Kate/Jill (neither her real name) is on the run, living under aliases, and changing jobs as necessary, never letting anyone get too close. Now, she’s a private investigator looking for a woman who might be a donor in a life-saving liver transplant and caught up in a separate murder investigation.
‘This is your last chance to come out and talk,’ he hollered from behind the white beam. ‘I won’t be so nice in the future.’
This guy considers shooting at people and forcing cars off the road as being nice? When the beam moved over her area of marsh, Kate didn’t twitch a muscle.
Not when the cold water chilled her to the bone.
Not when mosquitos feasted hungrily on the back of her neck.
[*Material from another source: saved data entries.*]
Simulation summary

URb3F7 (space group Cm) was studied in r2SCAN+U, where its distance to the next valence band of its spin equals 0.07 eV.

WFeMg2O6 (space group P1) was studied in r2SCAN+U, where its distance to the next valence band of its spin equals 1.12 eV.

Calculated properties

LiAlTe2 (I-42d) | r²SCANh | volume 30.0 Å³ per atom
BaSrVO4 (P4/nmm) | r²SCAN+U | formation energy -2.97 eV per atom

Simulation summary

PBEsol predicts that ordered W0.25Mo0.75 (space group Pmma, orthorhombic) has a maximum distance from W to its first-shell neighbors of 2.723 Å.
PBE gives rhombohedral LaGaO3 (space group R-3c) (-0.75% uniaxial strain along [0001]) an elastic strain energy of 0.521 meV/atom and a σ_uniaxial (tensile > 0) of -1.840 GPa.
PW91 predicts that Ga2AlNAs2 (space group Imm2, orthorhombic) has an E_f of -0.31 eV atom⁻¹.
PBEsol predicts that Na2MgGeO4 (space group C2/m) (+3% biaxial strain in the (001) plane, other dimensions held) has a ⟨d_NN⟩ of 2.057 Å, a shortest Ge–X distance (X in the first shell) of 1.881 Å and a maximum distance from Ge to its first-shell neighbors of 2.034 Å.
PBE+D3(BJ) predicts that ordered MgBr1.5I0.5 (space group P3m1, trigonal) (+3% uniaxial strain along [11-20], other dimensions held) has an elastic strain energy of 4.044 meV/atom and a σ_uniaxial (tensile > 0) of 1.550 GPa.
GFN1-xTB (tight binding) predicts that Ge3Si (space group R3m) (+2.4% biaxial strain in the (11-20) plane, other dimensions held) has an elastic strain energy of 13.35 meV/atom and a mean in-plane stress σ_∥ (positive = tensile) of 3.504 GPa.
LDA predicts that HfCo2 (space group Fd-3m, cubic) has a near-Fermi-level density of states (DOS, window half-width ≈ 0.2 eV) of 1.264 states/eV per atom.
RPBE gives manganese sulfide (space group P6_3/mmc, hexagonal) a maximum atom-resolved spin moment of 3.173 Bohr magnetons. When MnS (α, Fm-3m) is measured, the ordered moment is 5 μB (for Mn, low temperature, neutron diffraction).
BLYP+D3 predicts that wurtzite gallium phosphide (-1.6% uniaxial strain along [0001]) has a theoretical E_g (direct) of 1.134 eV. When GaP (wurtzite, P63mc) is measured, the band gap is 2.13 eV (nanostructure, 4 K).
PBE gives hafnium germanate (space group Pmn2_1, orthorhombic) an average electron effective mass of 0.35 m0.
HSE06@PBE gives a 2D sheet of Bi2Se2Te (-1% biaxial strain in its plane) a theoretical E_g (direct) of 1.792 eV.
PBE predicts that ordered Pb2ZnSe0.5Te2.5 (space group Pm, monoclinic) (remark: doubtful: the result may have an error that comes from the set-up or the analysis) has an average electron effective mass of 0.39 m0.
PBEsol predicts that Pb2TiSnO6 (space group Pmm2, orthorhombic) has a volume of 13.2 A^3/atom.
HSE06 predicts that a sheet of PbPS3 (+2% biaxial strain in its plane) has a theoretical band gap of 2.65 eV.
PBEsol predicts that MoTaN2 (space group P4/mmm, tetragonal) has a volume of 10.2 A^3/atom.
rigid-ion Morse (force field) gives Ba2SnZrO6 (space group P4/mmm, tetragonal) an elastic stiffness constant C44 of 89.48 GPa, a ν_VRH of 0.252, a longitudinal wave velocity of the polycrystalline aggregate of 6.691 km/s, an aggregate shear-wave velocity V_S of 3.851 km/s and a Debye characteristic temperature from elastic data of 523.0 K.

Not even when something spiny crawled over her bare foot.
‘Fine. Have it your way.’ The man switched off the spotlight, throwing Kate into darkness except for the weak light of the moon.
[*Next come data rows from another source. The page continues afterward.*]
Calculated properties

Compound	Space group	Method	Volume [Å³/atom]	expt.
rutile HfO2	P42/mnm	r2SCAN	12.4	HfO2 (P21/c): volume 11.53 Å³/atom (diffraction)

- Al in I4/mmm, Mg substituting for Al, 1 in 36: rev-vdW-DF2 (remark: doubtful: it includes the strain energy of another functional's geometry) ΔE_sub 0.16 eV
- Fe₆GaV in P4/mmm, No. 123, Cd-on-Ga substitution (Cd_Ga), 1 in 4: r²SCAN (remark: doubtful) ΔE_sub 1.66 eV
- AgIn₃P₂Te₂ in P4̄m2, No. 115, Ge-on-In substitution (Ge_In) (next to 2 P and 2 Te), 1 in 12: HSE06 (remark: doubtful: it includes the strain energy of another functional's geometry) ΔE_sub 1.59 eV
- InSb-I, Au-on-In substitution (Au_In), 1 in 16: BLYP (remark: doubtful: it includes the strain energy of another functional's geometry) ΔE_sub 0.91 eV
- SrWO4 in C2/c, Si substituting for W, 1 in 4: r²SCAN (remark: doubtful) ΔE_sub 3.59 eV
- Al₆Fe in Cmcm, No. 63, As-on-Al substitution (As_Al) (site 3 of 3), 1 in 24: r²SCAN ΔE_sub 1.18 eV
- As₇Ga₈P in I4̄2m, No. 121, Pb-on-Ga substitution (Pb_Ga) (next to 3 As and 1 P), 1 in 16: SCAN+rVV10 (remark: doubtful: it includes the strain energy of another functional's geometry) ΔE_sub 1.89 eV
- MoP in P3m1, No. 156, F-on-P substitution (F_P), 1 in 18: PET-MAD-S 1.6 (machine-learned potential) ΔE_sub 0.71 eV
- Te₂V in P3̄m1, No. 164, Mn-on-vanadium substitution (Mn_V), 1 in 9: rVV10 ΔE_sub -0.07 eV
- delafossite CuLaO₂, Nb-on-La substitution (Nb_La), 1 in 8: r2SCAN+D3(BJ) (remark: doubtful: it includes the strain energy of another functional's geometry) ΔE_sub 4.85 eV
- AgGaTe₂ in P4̄m2, No. 115, Pb-on-Ag substitution (Pb_Ag), 1 in 8: r2SCAN+SOC (remark: doubtful: it includes the strain energy of another functional's geometry) ΔE_sub 1.00 eV
- ilmenite-type LiNbO₃, Fe-on-Li substitution (Fe_Li), 1 in 8: HSE06 (remark: doubtful: it includes the strain energy of another functional's geometry) ΔE_sub 3.11 eV
- AlBiS₂ in C2/m, No. 12, Pb-on-Al substitution (Pb_Al), 1 in 8: LDA (remark: doubtful) ΔE_sub 3.35 eV
- Se₈V₉ in P1, No. 1, Bi-on-Se substitution (Bi_Se) (site 2 of 8), 1 in 16: r²SCAN ΔE_sub 2.43 eV
- CdSe₂Zn in I4̄2d, No. 122, S-on-Se substitution (S_Se), 1 in 16: HSE06 (remark: doubtful: it includes the strain energy of another functional's geometry) ΔE_sub -0.07 eV
- C₆Hf₄NbTi in P3m1, No. 156, P-on-C substitution (P_C) (site 1 of 6), 1 in 24: HSE06 (remark: doubtful: it includes the strain energy of another functional's geometry) ΔE_sub 0.81 eV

{"formula": "Ti-Ta-Sn compound Ti₂TaSn", "sg": "Fm3̄m", "xc": "PBEsol+DMFT", "largest persistent d-electron local moment in the paramagnet [μB]": 0.117, "largest instantaneous d-electron local moment [μB]": 1.646, "quasiparticle mass enhancement 1/Z": 1.138}
{"formula": "RuRh", "sg": "Pmma", "xc": "PBEsol+DMFT", "largest persistent d-electron local moment in the paramagnet [μB]": 0.153, "largest instantaneous d-electron local moment [μB]": 1.614, "quasiparticle mass enhancement 1/Z": 1.219}
{"formula": "Sc-Pt-Rh-Zn compound ScPtRhZn", "sg": "I4̄m2", "xc": "PBEsol+DMFT", "largest persistent d-electron local moment in the paramagnet [μB]": 0.059, "largest instantaneous d-electron local moment [μB]": 1.124, "quasiparticle mass enhancement 1/Z": 1.054}
{"formula": "nickel germanate", "sg": "Fd3̄m", "case": "+1% equibiaxial strain in (001)", "xc": "PBEsol+DMFT", "largest persistent d-electron local moment in the paramagnet [μB]": 1.876, "largest instantaneous d-electron local moment [μB]": 1.909}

When Ca3SiO (space group C2/c, monoclinic) is calculated with r2SCAN+rVV10, the bulk modulus is 38 GPa.
When IrScCa (space group P4/nmm, tetragonal) is calculated with r2SCAN, the theoretical band gap is 0.00 eV.
We ran r2SCAN on FeCo2Zn (space group Fm-3m) and found that its cell volume per atom is 11.4 Å^3/atom.
We ran r2SCAN on SrLaY4O8 (space group Pmn21) and found that its ρ is 5.77 g/cc, its decomposition energy ΔEd (compound minus competing phases) is 52 meV per atom, its crystal binding energy relative to isolated atoms is 6.80 eV atom⁻¹ and its Fermi-level density of states is 0.11 per eV per atom.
Computed values

| Compound | Symmetry | Case | Functional | Result |
|---|---|---|---|---|
| Pt2Si2Th | I4/mmm | -3.6% biaxial strain in (100), no Poisson relaxation | PBEsol | DOS within ~0.2 eV of EF 0.463 states/eV per atom; energy difference ΔE with respect to the unstrained lattice 67.44 meV atom⁻¹; mean in-plane stress σ∥ (positive = tensile) -18.73 GPa |
| NaPSeTe | R3m | - | PBE | electron effective mass 0.14 m_e |
| hcp Ru | - | +0.75% equibiaxial strain in (0001) | r²SCAN | DOS within ~0.2 eV of EF 0.764 states/eV per atom; average electron speed at the Fermi level 7.043 10⁵ m/s; energy difference ΔE with respect to the unstrained lattice 2.780 meV atom⁻¹; mean in-plane stress σ∥ (positive = tensile) 4.759 GPa |
| GeSc2SeTe3 | Imm2 | +4.5% biaxial strain in the (100) plane | AM05 | hole effective mass (harmonic mean over directions) 0.262 m_e |
| Ga4PAsSb2 | P1 | P1 order with 54% unlike pairs | SevenNet-l3i5 (machine-learned potential) | E_form -0.2 eV atom⁻¹ |
| H6PtRb2 | Fm-3m | in the unit cell of Cs2PtH6 | vdW-DF | G_VRH 5.63 GPa; modulus of elasticity (Hill average) 13.40 GPa; elastic stiffness coefficient c11 16.39 GPa; elastic stiffness coefficient c12 2.64 GPa; elastic stiffness coefficient c44 4.92 GPa |
| CNNb2 | R-3m | -0.75% equibiaxial strain in (10-10) | PBE | DOS within ~0.2 eV of EF 0.315 states/eV per atom; average electron speed at the Fermi level 7.276 10⁵ m/s |
| S2Se2SnTi | Cm | uniaxial strain ∥ [100]: -3.6% | PBE | longest S bond length in the first coordination shell 2.675 Å; average transverse strain 1.064 % |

DFT results

HSE06 run on Y2CuO4 (Cmce) finished: calculated minimum direct energy gap = 3.40 eV, calculated density = 5.80 g/cc, signed distance to the hull of all other phases (positive above) = 35 meV atom⁻¹
r2SCAN run on Ir4Ge3 (P21/m) finished: magnetic moment per atom = 0.00 μB/atom
r2SCAN run on Cs2AgO(NO3) (P1), no spin finished: calculated density = 4.35 g/cc, cohesive energy of the solid = 3.47 eV per atom
r2SCAN+rVV10 run on Mn2VTe5 (C2) finished: formation energy = -0.38 eV per atom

There’s a lot going on in the book in the sense that it involves three different story lines, plus a romance. Two of those story lines are wrapped up by the end. The third will be a continuing thread similar to Terri Blackstock’s If I Run series.
The book shows promise, opening with a suspenseful scene in which the heroine is dangerously confronted by her past (though I did find one aspect that stretched the imagination). From there, it slips into more of a mild romantic mystery than a romantic suspense as Jill sets out to clear the father of her very generous landlord and love interest of murder charges. I did enjoy the character of Nonni. She was somewhat of an entertaining cliché. The connection between Jill and Eric didn’t come off as strong for me.
Hiding in Plain Sight moved at a good pace, but I would have liked to have seen more explanation into the heroine’s underlying plight. Unlike Ms. Blackstock’s series, we don’t really know what the issue is other than it involves her brother. While she’s in Charleston, the tension of being on the run simply is not there, and after the first couple of scenes, it almost seems she doesn’t worry about the threat. I’d be looking over my shoulder at every turn. To be fair, Ms. Ellis’ books have never been true suspense. However, I think this one could use stronger tension by keeping the underlying story in the mind of the reader throughout.
From a pure escapist viewpoint, I enjoyed the book (and the food sounded great :)). I wish my star rating could rise higher than 3.8, but in comparison to other novels (some by the author) this is simply an average story with some plot points that had me scratching my head.